The great theologian and missionary Albert Schweitzer said that Jesus was "a stranger and an enigma" to his generation! In his amazing review of Lives of Jesus written in the 18th-19th centuries he made the point that scholars had simply been making Jesus into their own image. Schweitzer's challenge was powerful when it was first written and it is powerful today. The temptation for all Christians is to shape the materials we have about Jesus to fit our own preconceptions and ideals. As much as possible we all want a Jesus that looks and acts an awful lot like us!
The problem is that Jesus just doesn't fit in any of the boxes in which we put him. For example, what happens when we try to fit everything that Jesus said and did in the "nice-compassionate-man" box? Well, Jesus actually breaks out of that box. Not only in the nasty outburst in the temple scene but in his encounter with a Canaanite woman seeking healing for her daughter. In response to her plea, "Lord, help me" Jesus said to her, "It is not right to take the children's bread and toss it to their dogs." Now that hardly seems like a nice or comassionate response by any cultural standard. And yet there it is.
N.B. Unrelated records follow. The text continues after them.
InP, complex formed by Se incorporated on the P sublattice and Cd incorporated on the In sublattice | DFT-r2SCAN | binding energy (positive if they attract) (Cd_In(-1) + Se_P(+1) → Cd_In–Se_P(0)) 0.48 eV
(0 0 1)-oriented HfTi2Ni4Sb4 surface in I-42m, 2 Ni termination above Sb, from the bulk band edges | DFT-r2SCAN | ionization potential 4.5 eV
InGaZnO4 in P2/m, complex formed by N incorporated on the O sublattice and Li incorporated on the Zn sublattice, long-range-ordered alloy | PBE0 (remark: the host may rearrange around Li_Zn–N_O(+6); Li_Zn–N_O(+6) may not be converged; Li_Zn–N_O(+4) has rearranged away from the named sites; Li_Zn–N_O(+4) may not be converged) | transition level above valence band (+6/+4) 0.68 eV
GdTi0.125Al0.875O3 in Pnma, random mixed crystal | r2SCAN+U | formation energy -3.6 eV per atom
tetragonal WSi2 in I4/mmm, dilute Zn solute | DFT-r2SCAN (remark: it replaces Si) | heat of solution at saturation 0.45 eV | change of volume 1.9 Å³ per solute atom
(0 0 1)-oriented ordered K0.75Li0.25Si surface in Pnma, 2 K termination above KSi, from the bulk band edges | DFT-HSE06 | electron affinity 0.6 eV
(1 0 0)-oriented Bi6MgNb3O18 surface in P1, O termination above Bi | DFT-r2SCAN | work function 5.7 eV
BaO3 in Aea2, (010) surface, ending in O over BaO | DFT-r2SCAN | surface energy 0.4 J/m²
ZrSe3 in P21/m, As incorporated on the Se sublattice, Wyckoff 2e, x = 0.61, y = 0.25, z = 0.83 | r2SCAN+rVV10 with HSE06 band edges | transition level above valence band (+1/0) 0.04 eV | transition level below conduction band (+1/0) 1.00 eV | transition level above valence band (0/-1) 0.50 eV | transition level below conduction band (0/-1) 0.54 eV
Ba2LaAg5S6 in C2/m, Eu incorporated on the La sublattice, under the most favorable growth conditions for the defect | r2SCAN with HSE06 band edges | formation energy with Fermi level in mid gap -0.14 eV
ZrSi2O6 in C2/c, Al on Si's site | r2SCAN with HSE06 band edges (remark: further charges may be stable) | zero phonon line (electron capture at charge 0) 4.89 eV | relaxation energy (electron capture at charge 0) 1.34 eV | mean phonon energy (electron capture at charge 0) 87 meV | lower bound on the Huang Rhys factor (electron capture at charge 0) 15.5 | classical barrier to nonradiative capture (electron capture at charge 0) 2.34 eV | emission peak if radiative (electron capture at charge 0) 3.54 eV
α-quartz SiO2 in P3221, complex formed by H at an interstitial site and an O-site vacancy | DFT-HSE06 (remark: v_O–H_i(+3) is lower with its parts further apart; v_O–H_i(+3) may not be converged; shallow levels aren't counted) | highest stable charge 3 e
YAg2 in I4/mmm, (101) surface, ending in Y over Ag | DFT-r2SCAN | work function 3.0 eV
AlN, In hopping between interstitial positions, +1 charge state | DFT-HSE06 (remark: r2SCAN's barrier changed by +0.47 eV from the smaller supercell to the larger, so it may not be converged in the cell's size; r2SCAN's value in the smaller cell, where this and the later corrections are taken, differs from the larger cell's by 0.49 eV; this method missed its lab check) | migration barrier (within the (0 0 1) plane) 0.57 eV
BiTaO4 in Pnna, Ta-site vacancy | r2SCAN with HSE06 band edges | zero phonon line (electron capture at charge -2) 2.80 eV | relaxation energy (electron capture at charge -2) 0.90 eV | mean phonon energy (electron capture at charge -2) 67 meV | classical barrier to nonradiative capture (electron capture at charge -2) 0.99 eV | emission peak if radiative (electron capture at charge -2) 1.89 eV | emission width at 300 K (electron capture at charge -2) 0.62 eV
(1 0 1)-oriented ZrIn surface in P4/mmm, ZrIn termination above ZrIn | DFT-r2SCAN | tensile surface stress averaged over directions 1.7 N/m
(1 0 0)-oriented Cu2InAlS4 surface in I-42m, 2 S termination above Cu2InAl, from the bulk band edges | DFT-HSE06 | electron affinity 3.5 eV
ReO2F3 in P21/c, (10-4) surface, ending in OF (out of ReO2F2) over ReOF (out of ReO2F2) and F, from the bulk band edges | DFT-HSE06 | ionization potential 10.4 eV
rhombohedral LiTaO3, N hopping between interstitial positions, +3 charge state | CCSD(T) embedded in RPA+ (remark: In earlier runs, with structures that HSE06 relaxed itself, its barrier was 0.95 eV, so r2SCAN's may not suit this or the later methods; this method missed its lab check) | migration barrier (within the (0 0 1) plane) 0.90 eV
Cu2GaAlTe4 in I-4, F incorporated on the Te sublattice | r2SCAN+rVV10 with HSE06 band edges | unpaired electrons (charge +1) 0.00 | unpaired electrons (charge 0) 1 | unpaired electrons (charge -1) 0.00
(0 1 0)-oriented Ru5Si3 surface in Pbam, a half-occupied layer of RuSi termination above Ru | DFT-r2SCAN | work function 4.6 eV
(0 1 0)-oriented NaCuF3 surface in P21/c, F termination above F and Na | DFT-r2SCAN | outer atoms move out from slab middle (F) -0.26 Å
(1 0 0)-oriented CaNiGa2 surface in Cmcm, CaNiGa2 termination above CaNiGa2 | DFT-r2SCAN | work function 4.1 eV
Sr6Mg7H26 in C2/m, (51-2) surface, ending in half a plane of H over H, H, half a plane of H and 2 H, from the bulk band edges | DFT-HSE06 | electron affinity 1.7 eV
Cd2OSe in I-42d, F incorporated on the Se sublattice, under the most favorable growth conditions for the defect | r2SCAN with HSE06 band edges (remark: Its formation energy is below zero at every Fermi level, so either the crystal takes up this defect in bulk, or a competing phase that would limit it isn't listed) | formation energy with Fermi level in mid gap -0.54 eV
KC3O4N3 in C2/m, O-site vacancy, 8j site, fractional coordinates 0.05, 0.16, 0.81, in equilibrium with the competing phases the host would decompose into | r2SCAN with HSE06 band edges (remark: Its formation energy is below zero at every Fermi level, so either the crystal takes up this defect in bulk, or a competing phase that would limit it isn't listed) | formation energy with Fermi level at valence band top (charge +2) 0.24 eV | formation energy with Fermi level at valence band top (charge +1) -0.67 eV | formation energy with Fermi level at valence band top (charge 0) -0.72 eV
CaNi0.25Fe0.75Si2O6 in C2/c, random alloy | r2SCAN+U | formation energy -2.9 eV per atom
RbCu2VS4 in Ama2, N incorporated on the S sublattice, 4b position, fractional coordinates 0.25, 0.3, 0.51 | DD-RSH-CAM | transition level above valence band (+1/0) 0.72 eV | transition level below conduction band (+1/0) 2.35 eV | transition level above valence band (0/-1) 1.35 eV | transition level below conduction band (0/-1) 1.71 eV
Cd3BeTe4 in I-42m, Cd antisite on the Te site | r2SCAN+rVV10 with HSE06 band edges | unpaired electrons (charge +2) 0.00 | unpaired electrons (charge +1) 1 | unpaired electrons (charge 0) 0.00 | unpaired electrons (charge -1) 1 | unpaired electrons (charge -2) 0.00
PbY2I2 in R-3m | r2SCAN+rVV10 | exfoliation energy 13.1 meV/Å² | exfoliation energy 44 meV/atom | layer ionisation energy 4.19 eV
B4C in Cm, Cl incorporated on the C sublattice, 2a (0.57, 0, 0.92) | DFT-HSE06 | transition level above valence band (+3/+2) 0.72 eV | transition level below conduction band (+3/+2) 3.07 eV | transition level above valence band (+2/+1) 1.19 eV | transition level below conduction band (+2/+1) 2.60 eV | transition level above valence band (+1/0) 2.23 eV | transition level below conduction band (+1/0) 1.56 eV
LiO3 in Imm2, (110) surface, ending in O over LiO | DFT-r2SCAN | surface energy 0.2 J/m²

So we either have to worm our way around the not-niceness of the response and offer lame reinterpretations to make this incident fit our conceptions of niceness or maybe we just throw out the nice box altogether.
Here's a thought. Jesus doesn't have to be "nice" or "kind" or "loving" or "compassionate" or anything else. Maybe we shouldn't try to apply any external standards at all to the words and actions of Jesus. When we do this it actually places our human concepts above Jesus. In this way we turn ourselves and our human values and morals into the standard by which Jesus is judged! The result of this approach is that we just squeeze out all of the challenging material about Jesus' behavior and focus on the things that match our cultural and psychological conceptions of what is good and right. And whether the end result is a liberal or a conservative Jesus doesn't really matter. Either way we have an image of Jesus modified (in reality falsified) to suit our own tastes and preferences.
Let me suggest an alternate approach to the strange and difficult materials about Jesus in the gospel records. When asked by Moses to reveal His name God said, "I Am That I Am." Nothing like answering a question with a riddle! Interesting that Yahweh puts the emphasis on the "That" of his existence rather than the "What." Ultimately, what God is is dependent on the fact that God is! By focusing on the "That" of God's existence we come find a true answer to the question, "What is God?" The same is true of Jesus. Our task is not to judge "what" he said and did by our own human standards and values but to focus on the mere "That" of his existence. Instead of letting our concepts determine our image of Jesus we need to let the existence of Jesus itself shape our notions of what it means to be human, truly human!